Why the same input will be affected by batch size?
import torch
from transformers import AutoModel
model = AutoModel.from_pretrained("HuggingFaceM4/siglip-so400m-14-384-flash-attn2", trust_remote_code=True)
model.eval().cuda().half()
pixel_values = torch.randn(1, 3, 384, 384).cuda().half()
with torch.inference_mode():
x = model.vision_model(pixel_values)
y = model.vision_model(torch.vstack([pixel_values, pixel_values]))
print(torch.sum(x.last_hidden_state - y.last_hidden_state[:1]))
the output is
tensor(-5.1641, device='cuda:0', dtype=torch.float16)

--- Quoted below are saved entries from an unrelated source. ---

* SbVC2 in R3m, neutral V-on-Sb antisite, 28-atom cell: DFT (LDA) (remark: doubtful: the moment doesn't fit the electron count, so bands are partly filled on this k-mesh) total spin magnetic moment of the cell 1.126 Bohr magnetons, largest on-site spin moment 0.352 Bohr magnetons
* KSc3VP4 in P-43m, neutral V vacancy, 36-atom cell: DFT (LDA) mean outward relaxation of the nearest neighbours around the defect 0.118 Å, maximum host-atom displacement 0.171 Å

PBEsol gives Fe6SiN2 (space group P-31m, No. 162) (under 15 GPa pressure) a magnetic moment of 0.86 μB/atom. rev-vdW-DF2 gives W3PtS6Se2 (space group P3m1, No. 156) a volume of 19.0 Å³/atom. LDA gives ruthenium monophosphide (space group Pnma, No. 62) (under 8 GPa pressure) a density of states within about 0.2 eV of the Fermi level of 0.534 states/eV per atom. mBEEF gives Al4SnSiTe2 (space group I-4) (remark: doubtful) an electron effective mass of 0.38 m_e. HSE06+D3 gives LiTlO (space group P63mc, No. 186) a volume of 16.2 Å³/atom. r2SCAN predicts that NaH6PO6 (space group P212121, No. 19) (under 5 GPa pressure) (remark: without LO-TO splitting) has a highest zone-center phonon of 3716 cm-1. r2SCAN gives Bi2S2Se (space group Immm, No. 71) an electron effective mass of 0.18 m_e. HSE06 predicts that CdZn4Se3Te2 (space group Cm, No. 8) (+1.6% (001) biaxial strain, out-of-plane dimension fixed) (remark: doubtful) has a hole mass (harmonic mean over directions) of 0.294 m_e. PBEsol gives Ba2SnTe3 (space group P-3m1, No. 164) a calculated band gap of 1.31 eV. HSE06@PBE gives AlSn2NbO6 (space group Amm2) a calculated band gap of 2.83 eV. r2SCAN gives CsCrS2 (space group Immm) (spins alternating (001) planes) a density of 3.334 g/cm³ and a mean distance to the nearest neighbour of 2.597 Å. r2SCAN predicts that V3PdN (space group Pm-3m, No. 221) has a bulk modulus of 247 GPa. PBEsol gives Sc3Au2Ag (space group P4/mmm, No. 123) (remark: without LO-TO splitting) a highest zone-center phonon of 231 cm-1. optB88-vdW gives strontium zinc oxide (space group P4/mmm, No. 123) (remark: without LO-TO splitting) a highest zone-center phonon of 490 cm-1. r²SCAN-L predicts that fcc rhodium metal (-1% [110] uniaxial strain) has a volume of 14.0 Å³/atom. In experiments on unstrained Rh (Fm-3m), the volume is 13.75 Å³/atom (diffraction). HSE06 predicts that Ge8H24N6NiO4 (space group P-1, No. 2) has a largest spin moment on one atom of 1.690 μB. rev-vdW-DF2 gives Ti3VS3Se5 (space group P3m1, No. 156) (at the lattice parameters of Mo3VS3Se5) a magnetic moment of 0.06 μB/atom. optB88-vdW predicts that GaBr2I (space group C2/m, No. 12) (under 2 GPa pressure) has an electron effective mass of 0.50 m_e. PET-MAD-S 1.6 (machine-learned potential) gives AgAuGa2Te8 (space group P-1, No. 2) a bulk modulus of 36 GPa. r²SCAN+D3(BJ) predicts that LuBr3 (space group P63/m) has a calculated band gap of 3.76 eV. PBEsol predicts that Sc9Al3O2 (space group P-3m1, No. 164) (uniaxial [11-20] strain of -3.6%, laterally clamped) has an energy relative to the unstrained cell of 13.88 meV/atom and a uniaxial stress, positive in tension of -7.126 GPa. r2SCAN gives MoCrGaC (space group P-3m1) a bulk modulus of 198 GPa. SCAN predicts that CaAg2C2O6 (space group P-3, No. 147) (remark: doubtful: it includes the strain energy of another functional's geometry) has a formation energy of -1.56 eV/atom. r2SCAN gives Ag2Cu3CoSn2 (space group Pm) a volume of 15.3 Å³/atom.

DFT results

Compound & Symmetry & System & measured & Theory & Cell volume per atom [Å³ per atom] \\
\hline
CsMg$_2$Hg$_2$As$_3$ & Pmmm, no. 47 & - & - & SevenNet-l3i5 (machine-learned potential) & 28.2 \\
TiSeS4 & P2/m & - & - & r²SCAN+D3(BJ) & 20.2 \\
Ti4Rh4AsP3 & P-43m & - & - & SOGGA & 15.5 \\
NbMo$_2$C$_2$ & R$\bar{3}$m, no. 166 & - & - & r²SCAN+rVV10 & 11.9 \\
ordered Sc$_{0.3}$In$_{0.1}$Ga$_{0.2}$Al$_{0.4}$N & C2, no. 5 & - & - & r2SCAN meta-GGA & 12.2 \\
C$_8$H$_8$BrNSe$_2$ & P2$_1$, no. 4 & 2 GPa & - & rVV10 & 11.3 \\
Pb2YNbO6 & C2/m & - & - & DFT (PBEsol) & 14.1 \\
CrBiTe2 & R-3m, rhombohedral & P = 4.5 GPa & - & DFT (PBEsol) & 25.6 \\
Cd$_3$PbS$_4$ & Pm$\bar{3}$m, no. 221 & - & - & r2SCAN meta-GGA & 21.9 \\
Co$_2$Cu$_3$Al$_3$ & Pmmm, no. 47 & - & - & DFT (PBEsol) & 11.9 \\
Ga$_2$Se$_2$Te & I4$_1$md, no. 109 & +1% biaxial strain parallel to (100) & unstrained Ga2Se2Te (I41md): volume = 28.26 Å³/atom (diffraction) & MS2 & 29.5 \\
Cu$_5$Zn$_4$Tl & P4/mmm, no. 123 & - & - & DFT (PBEsol) & 13.4 \\
Nb$_2$Mo$_2$AgCu$_3$ & P4mm, no. 99 & -0.8% biaxial strain parallel to (001) & - & r2SCAN meta-GGA & 15.1 \\
C$_{14}$H$_{20}$AgF$_{12}$N$_2$O$_2$ & P2/c, no. 13 & - & - & LDA+U & 8.6 \\
Sc$_5$Ge$_3$ & P6$_3$/mcm, no. 193 & +1.6% [1$\bar{1}$00] uniaxial strain & - & r2SCAN meta-GGA & 20.3 \\
NiCu$_6$ & C2/m, no. 12 & -1.5% [010] uniaxial strain & - & MEAM (force field) & 11.6 \\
First-principles data

When ordered K0.25Li0.75BO2 (R-3, rhombohedral) (T/K = 600) is calculated with DFT-r2SCAN, the phonon thermal conductivity along the a axis is 1.6 W/mK, the κ_L along b is 1.6 W/mK and the lattice thermal conductivity κ_l in the c direction is 1.4 W/mK.
When Y2TeSe2 (Immm, orthorhombic) (T/K = 300) is calculated with r2SCAN+rVV10, the lattice thermal conductivity is 5.0 W/mK, the phonon thermal conductivity of the isotopically pure crystal is 5.0 W/mK, the lattice thermal conductivity including grain-boundary scattering (100 nm grains) is 3.3 W/mK, the lattice thermal diffusivity is 3.9 mm²/s, the ρc_v is 1.26 MJ/(m³ K) and the heat-capacity-weighted anharmonic linewidth (% of frequency) is 2.5.
When SnHfMnO6 (P42nm, tetragonal) (T/K = 300) is calculated with r2SCAN+U, the phonon thermal conductivity along the a axis is 16 W/mK, the κ_L along b is 16 W/mK and the lattice thermal conductivity κ_l in the c direction is 14 W/mK.
When FeYBa2O5 (P21/c, monoclinic) (T/K = 300) is calculated with r2SCAN+U, the phonon thermal conductivity along the a axis is 1.9 W/mK, the κ_L along b is 2.1 W/mK and the lattice thermal conductivity κ_l in the c direction is 1.8 W/mK.
We ran r2SCAN+U+rVV10 on Mo2Cs3Br9 (P63/mmc, hexagonal) (T/K = 300) and found that its lattice thermal conductivity is 0.42 W/mK, its phonon thermal conductivity of the isotopically pure crystal is 0.43 W/mK, its lattice thermal conductivity including grain-boundary scattering (100 nm grains) is 0.37 W/mK, its lattice thermal diffusivity is 0.35 mm²/s, its ρc_v is 1.20 MJ/(m³ K) and its heat-capacity-weighted anharmonic linewidth (% of frequency) is 4.5.
When yttrium disilicide (YSi2) (P6/mmm, hexagonal) (T/K = 300) is calculated with DFT-r2SCAN (remark: metallic, and in good metals electrons carry most of the heat; the lattice part leaves out scattering by electrons, so may be too high), the lattice thermal conductivity is 3.1 W/mK, the phonon thermal conductivity of the isotopically pure crystal is 3.1 W/mK, the lattice thermal conductivity including grain-boundary scattering (100 nm grains) is 2.8 W/mK, the lattice thermal diffusivity is 1.6 mm²/s, the ρc_v is 1.96 MJ/(m³ K) and the heat-capacity-weighted anharmonic linewidth (% of frequency) is 5.3.
We ran r2SCAN+rVV10 on ordered Mg0.5Zn0.5Se (Cm, monoclinic) (T/K = 300) and found that its lattice thermal conductivity is 12 W/mK, its phonon thermal conductivity of the isotopically pure crystal is 13 W/mK, its lattice thermal conductivity including grain-boundary scattering (100 nm grains) is 6.0 W/mK, its lattice thermal diffusivity is 7.8 mm²/s, its ρc_v is 1.60 MJ/(m³ K) and its heat-capacity-weighted anharmonic linewidth (% of frequency) is 0.83.
When zirconium(IV) molybdate (ZrMo2O8) (C2/m, monoclinic) (T/K = 300) is calculated with r2SCAN+rVV10, the lattice thermal conductivity is 2.1 W/mK, the phonon thermal conductivity of the isotopically pure crystal is 2.1 W/mK, the lattice thermal conductivity including grain-boundary scattering (100 nm grains) is 1.9 W/mK, the lattice thermal diffusivity is 0.99 mm²/s, the ρc_v is 2.16 MJ/(m³ K) and the heat-capacity-weighted anharmonic linewidth (% of frequency) is 5.0.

Formula, Space group, System, Method, Remark, Result
Pb₄MgS₄Se, Imm2, -, PET-MAD-S 1.6 (machine-learned potential), -, formation energy from the elements -0.8 eV atom⁻¹
In₅N₃P₂, R3m, "neutral P vacancy (site 1 of 2), periodic cell with 30 atoms", mBEEF, -, mean density of states in a window of roughly ±0.4 eV centred on EF 0.123 states/eV per atom
Ti₃Ta₅C₈, C222, "neutral Ti-on-Ta antisite defect (site 2 of 4), 32-atom cell, chemical potentials of the pure elements", OFR2, doubtful: it includes the strain energy of another functional's geometry, energy of formation -0.7 eV
W₄SrO₁₂, Im-3m, "neutral native W interstitial, 34-atom cell, chemical potentials of the pure elements", DFT-PBEsol, doubtful: the cell's symmetry or starting geometry may have kept it from a lower structure, energy of formation 5.4 eV
NbTiO₄, -, "(110)-oriented film, ~7 Å slab cut parallel to {100} of the tetragonal parent structure, with Se occupying the outermost O sites", DFT-PBEsol, -, mean density of states in a window of roughly ±0.2 eV centred on EF 0.439 states/eV per atom
Ni₃Mn₂Si, P6₃/mmc, -, DFT-PBEsol, -, unit-cell parameter a 4.695 angstrom; c lattice constant 7.266 angstrom
Sc₂Y₂CSb₂ (100) surface, I4/mmm, slab thickness = 4.4 Å, DFT-PBEsol, -, mean density of states in a window of roughly ±0.2 eV centred on EF 1.235 states/eV per atom
TiMnGa4, P4/mmm, "Nb substituting for Ti, 1 in 4", DFT-PBEsol, -, substitution energy 0.8 eV
SnAlSc₆, P4/mmm, "neutral Al-on-Sn antisite defect, 32-atom cell, chemical potentials of the pure elements", DFT (r2SCAN), -, energy of formation 0.7 eV
HfSn3SSe7, P3m1, "neutral Se vacancy (site 4 of 7), 36-atom cell, from the pure elements", MACE-MPA-0+D3(BJ) (machine-learned potential), -, energy of formation 1.3 eV
Pt2Pd3Zn2, -, "(100) film, about 13 Å thick (on the ordered crystal's own axes)", hybrid DFT (HSE06), -, mean density of states in a window of roughly ±0.2 eV centred on EF 0.509 states/eV per atom
Ag4SiO4, P42/n, -, hybrid DFT (HSE06), -, calculated widest gap in the density of states around EF 1.983 eV; calculated HOMO-LUMO energy gap ΔEHL 1.983 eV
First-principles data

crystal; symmetry; system; method; remark; E_B(Al 2p) − E_B(Al 2p, perfect crystal) [eV]
corundum (aluminium oxide); -; La–vacancy complex (La_Al–V_O), charge 0, atom: Al with 5 O at 1.83 to 2.03 Å, 1.9 Å from the defect; HSE06 ΔSCF on r2SCAN geometries; such values missed their lab check, which had only other elements; -0.95
wurtzite AlN; P63mc; Si on Al's site next to a vacancy of N, charge 0, atom: Al with 3 N at 1.89 to 1.93 Å, 1.8 Å from the defect; PBEsol ΔSCF on r2SCAN geometries; such values missed their lab check, which had only other elements; -0.28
First-principles data

compound; space group; system; method; result
Cd2Zn3S2Te3; R3m; at 1 GPa; HSE; "lattice constant a 4.236 Å; lattice constant c 52.22 Å; density 5.328 g/cm³; mean distance to the nearest neighbour 2.546 Å; shortest distance from Zn to its first shell of neighbours 2.328 Å; longest distance from Zn to its first shell of neighbours 2.631 Å"
AlGeO3; P-31m, trigonal; at a pressure of 2.5 GPa; r²SCAN; change in volume -1.677 %
Ga4BP5; I-4m2, tetragonal; -; r²SCAN; "lattice constant a 3.706 Å; lattice constant c 26.78 Å; density 4.014 g/cm³; mean distance to the nearest neighbour 2.268 Å"
SrIn2O4; P21/m; -; GGA-PBEsol; "lattice constant a 6.266 Å; lattice constant b 4.296 Å; lattice constant c 7.760 Å; density 6.178 g/cm³; mean distance to the nearest neighbour 2.209 Å; β of the conventional cell 101.1 °"
Y3AlN; Pm-3m, cubic; -; HSE; "density of states within about 0.2 eV of the Fermi level 0.352 states/eV per atom; shear modulus (Hill average) 73.68 GPa; Young's modulus (Hill average) 175.3 GPa; elastic constant C11 195.2 GPa; elastic constant C12 43.51 GPa; elastic constant C44 72.29 GPa"
YPdSn; P-62m, hexagonal; -; r²SCAN; bulk modulus 103 GPa
Pb2SSe; C2/m, monoclinic; -; r²SCAN+rVV10+SOC; volume 27.4 Å³ per atom
V2In; I4/mmm; -; OFR2; "density of states within about 0.2 eV of the Fermi level 0.675 states/eV per atom; mean Fermi velocity 3.577 10⁵ m/s"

The same phenomenon was observed in HuggingFaceM4/siglip-so400m-14-980-flash-attn2-navit
Hi
@yuzaa
,
I am unfortunately unable to reproduce your discrepancy, neither with HuggingFaceM4/siglip-so400m-14-384-flash-attn2
, nor with HuggingFaceM4/siglip-so400m-14-980-flash-attn2-navit
.
I simply copy-pasted your snippet but the output is tensor(0., device='cuda:0', dtype=torch.float16)
for me.
Can you say more about your setup?
@VictorSanh Thanks for reply, Can you provide your version of pytorch and flash-attn? I tested the above code in
torch==1.13.1+cu117
transformers==4.37
flash-attn==2.3.3
Also, I found out that when I was using the HuggingFaceM4/siglip-so400m-14-980-flash-attn2-navit
and input pixel_values = torch.randn(1, 3, 980, 980).cuda().half()
, I can get the output tensor(0., device='cuda:0', dtype=torch.float16)
my setup:
torch==2.0.1+cu118
transformers==4.37.1
flash-attn==2.3.6
Could you try to upgrade the env and test again?
trying to narrow down the problem first
env
torch==2.2.1+cu118
transformers==4.39.0
flash-attn==2.5.6
output
tensor(7.1602, device='cuda:0', dtype=torch.float16)
thanks, on my to do, will try to reproduce with your configs!
980-> ok but 384 -> same bug. My env setup:
torch==2.1.1+cu118
transformers==4.37.0
I don't use flash-attn. I also find that the output of Visual Embedding are different.